Computer software related to careers in CAD/Engineering Graphics is becoming extremely powerful in its ability and intelligence. Software such as Solidworks and Inventor allows the student to go beyond just the normal two-dimension drafting of  CAD work into the areas of assemblies, simulated assemblies, FEA testing, injection molds, mold flow, and much, much more.  Lauts and his team also noticed that texts and other information started referring to titles in Engineering more than CAD, titles such as Engineering Drawing and Design, and Technical Drawing with Engineering Graphics.  Consequently, they found the name for the change right in front of them: Engineering Graphics.

 

The name change also led student discussions into continuing education and what the program could do to increase their abilities for possible transfer into higher education institutions.

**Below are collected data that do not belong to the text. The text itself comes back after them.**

Within ML-r²SCAN+rVV10, Tl₇GeTe₇AuS₂₀ (No. 2) is found to have a K/G of 2.18.

Within ML-r2SCAN, Pd₂Bi₅Ni₃Nb₅Se₁₅ (No. 7) is found to have a K/G of 1.98.

Cu₅SiAg₂GePd₁₂ (No. 129) was studied in ML-r2SCAN, where its K/G equals 3.64.

CoMn₅P₆O₂₄ (No. 1) was studied in ML-r²SCAN+U, where its K/G equals 2.96.

Within ML-r2SCAN, NbW₆Mo₅ intermetallic (No. 71) is found to have a K/G of 2.10.

lanthanum aluminum silicide (La₈Al₂Si) (No. 12) was studied in ML-r2SCAN, where its K/G equals 2.35.

Fe₇SN₂ (No. 225) was studied in ML-r2SCAN, where its K/G equals 3.03.

ScRhIn₂ intermetallic (No. 147) was studied in ML-r2SCAN, where its K/G equals 3.21.

Within ML-r2SCAN, PMg₂O₄ (No. 12) is found to have a K/G of 1.90.

Within ML-r2SCAN, ZrScTa6AgSe12 (Fddd) is found to have a K/G of 1.84.

palladium nickel germanide (PdNi₂Ge₄) (No. 12) was studied in ML-r2SCAN, where its K/G equals 2.25.

lanthanum zinc nickel sulfide (La₂ZnNiS₆) (No. 7) was studied in ML-r²SCAN+rVV10, where its K/G equals 2.36.

Within ML-r2SCAN, Mg5Ge6B4Rh (P-31m) is found to have a K/G of 1.92.

Within ML-r²SCAN+U, CdSb₂O₄ (No. 84) is found to have a K/G of 3.06.

Within ML-r2SCAN, Ti4HfTc2 (P-1) is found to have a K/G of 2.43.

Hf2ZnGa (P4/mmm) was studied in ML-r2SCAN, where its K/G equals 2.82.

Within ML-r2SCAN, Ga₄LuMg intermetallic (No. 124) is found to have a K/G of 2.05.

YCu₄Al₆ intermetallic (No. 187) was studied in ML-r2SCAN, where its K/G equals 1.99.

Within ML-r2SCAN, La4MnSn8 (F222) is found to have a K/G of 1.79.

Within ML-r2SCAN, Sc2Pd3Ni3 (Pmmm) is found to have a K/G of 2.31.

Within ML-r²SCAN+U, Ca4VGe2MoO12 (P-1) is found to have a K/G of 1.95.

Within ML-r²SCAN+U, Co₃NiCa₄Ge₈O₂₄ (No. 1) is found to have a K/G of 2.13.

Within ML-r2SCAN, Ti₂HN (No. 63) is found to have a K/G of 1.75.

Within ML-r2SCAN, palladium nitride (Pd₄N) (No. 221) is found to have a K/G of 4.13.

Within ML-r2SCAN, Sc₅Ti₄ intermetallic (No. 139) is found to have a K/G of 2.14.

Within ML-r2SCAN, ZnRbAsS₄ (No. 4) is found to have a K/G of 1.81.

Ba2CuGa4Sn3 (P-4m2) was studied in ML-r2SCAN, where its K/G equals 2.36.

RaNaAs₃O₆N₃H₃ (No. 12) was studied in ML-r2SCAN, where its K/G equals 2.04.

Ho2NbCo2Si4W2 (Cm) was studied in ML-r2SCAN, where its K/G equals 1.68.

Mn2VSbO8 (Amm2) was studied in ML-r²SCAN+U, where its K/G equals 2.17.

Nb₂As₃Po (No. 99) was studied in ML-r2SCAN, where its K/G equals 1.87.

Within ML-r²SCAN+U, LiV3O4(PO4)3 (P-1) is found to have a K/G of 1.45.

The team contacted several institutions with transfer-related questions.  The Benedictine College Engineering Department was very helpful in providing information on the transfer of credit and in the growth of the EGT program Consensus suggestions on transferring and student advising were to get current students into Engineering Graphics:  higher math skills, chemistry, and physics.  Researching equivalency courses with an Engineering goal in mind, the team found many of them are already offered at HCC.  So, a Highland Tech Center student interested in Engineering/Engineering Technology has the opportunity to graduate with core courses that are transferable, along with Engineering Graphics.  

 

The next goal is to have the Engineering Graphics courses offered at the Tech Center be accepted as transferable.  In its archive of courses, HCC has Engineering Graphics I, Engineering Graphics II, Individual Study Project I, and Individual Study Project II.  Lauts and his team hope to add their series of Engineering Graphics classes to the list.

 

Technologies is also part of the new name.  Previously, Lauts decided to increase the program’s abilities by adding a prototyping printer, the ZPrinter, a fantastic new addition that allowed students to actually transfer what they were drawing on the computer screen into a three-dimensional (3D) solid they could see and touch.  The concept was to design a component and examine it prior to manufacturing, teaching students cost and development as well as technology.

 

Along with the printer, Lauts added a NextEngine 3D scanner to instruct the concept of Reverse Engineering, highly used by Jay Leno and crew in his rare car restoration, reconstructing auto parts that are totally unavailable.  Today the program has added other new pieces to its collection of technology -- a Tormach Mill with a duality lathe and a Syil CNC Lathe.  They also teamed with the Building Construction Technology program to apply for and receive a CNC EZRouter.  The Engineering Graphics and Technologies program will instruct students on the vector graphics and operation of the CNC.  In the future, Lauts hopes to add a small Laser Engraving/Cutting system to the program’s inventory of technologies.

 

By recognizing the market change and increasing its engineering and technologies focus, the program goal is to increase its students’ knowledge base, prepare students for continuing education, and equip them with the advanced skills needed and required by industry.